Let’s say you’re storing log entries:
- Criteria: timestamp
- Method: Range partitioning (e.g., logs from Jan go in Partition A, Feb in Partition B)
Or:
- Criteria: user_id
- Method: Hash partitioning (distribute users across N shards)
Methods
- Range Partition: Divides data into segments based on a specified range of values for a partition key column.
- Key/Hash Based: Divides a table based on a hash function applied to a specified column, typically the ID column. (remember consistent hashing)
- List: Each partition is assigned a list of values
- Vertical (or Column): Splits a table by columns based on the frequency or type of access. For example separating frequently accessed columns from rarely accessed columns.
- Composite (or Hybrid): Combine multiple methods to create detailed and adaptable partitions.
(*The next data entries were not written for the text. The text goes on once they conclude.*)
Calculated properties

TiS2 (titanium(IV) sulfide) [P42/mnm], at 2 GPa by HISS -> volume 18.9 Å³ per atom [experimental value: TiS2 (C2/m) at ambient pressure: volume = 39.12 Å³/atom (diffraction)]
LiFeI4 [I-4] by TASK -> net moment 0.00 μB per atom
Ga2CaSiN4 [I-42m], at 6 GPa by DFT-r2SCAN -> change in volume -4.026 %
pyrite-type SiN2, +2% uniaxial strain along [111] by DFT-r2SCAN -> lowest optical phonon at the zone centre (negative if imaginary) 412.6 cm⁻¹, mean electronic relative permittivity 5.257, long-wavelength refractive index (mean over directions) 2.293, birefringence (extraordinary less ordinary index) 0.028
AlCa2Ba [P4/mmm], on the lattice of BaCa2Mg by vdW-DF-cx -> mean Fermi velocity 3.069 10⁵ m/s
Zn2AuTa3 [P4/mmm], on the lattice of Ta3CuZn2 by DFT-HSE06 -> density of states within about 0.2 eV of the Fermi level 0.346 states/eV per atom
Al4P2AsSb [P3m1] by r2SCAN+D3(BJ) -> calculated band gap 0.84 eV
Al2S2Se [Imm2] by DFT-PBEsol (remark: doubtful) -> mean electronic relative permittivity 5.523, long-wavelength refractive index (mean over directions) 2.350
AlTe (aluminium monotelluride) [Fmm2] by r2SCAN+D3(BJ) -> volume 31.7 Å³ per atom
As3PSe6 [Pm] by rVV10 -> shear modulus (Hill average) 18.59 GPa, Young's modulus (Hill average) 46.59 GPa, Poisson's ratio (Hill average) 0.253
scheelite-type yttrium vanadate [I41/a], +2% uniaxial strain along [001] by DFT-r2SCAN -> volume 11.9 Å³ per atom [experimental value: unstrained YVO4 (I41/amd): volume = 13.28 Å³/atom (diffraction)]
wurtzite ZnTe [P63mc], +3% biaxial strain in the (11-20) plane, other dimensions held by MACE-MPA-0 (machine-learned potential) (remark: without LO-TO splitting) -> top optical phonon 151 cm⁻¹ [experimental value: unstrained ZnTe (zinc blende, F-43m): highest zone-centre phonon = 177 cm⁻¹ (single crystal, 300 K, off-resonance Raman)]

For example, first range and then hash.
More examples
- Partitioning Criteria - The basis or rule used to decide where data goes
- Think: What property of the data are we using to decide the partition?
Examples:
A date column (created_at)
A user ID
A product category
A hash of a key
- Partitioning Methods - The technique or algorithm used to apply the criteria
- Think: How do we use the chosen criteria to divide the data?
Examples:
Range method: Based on ranges of values (e.g., dates)
Hash method: Use a hash function on the value
List method: Explicitly map specific values to partitions
Composite method: Combine two or more methods
Vertical method: Split by columns instead of rows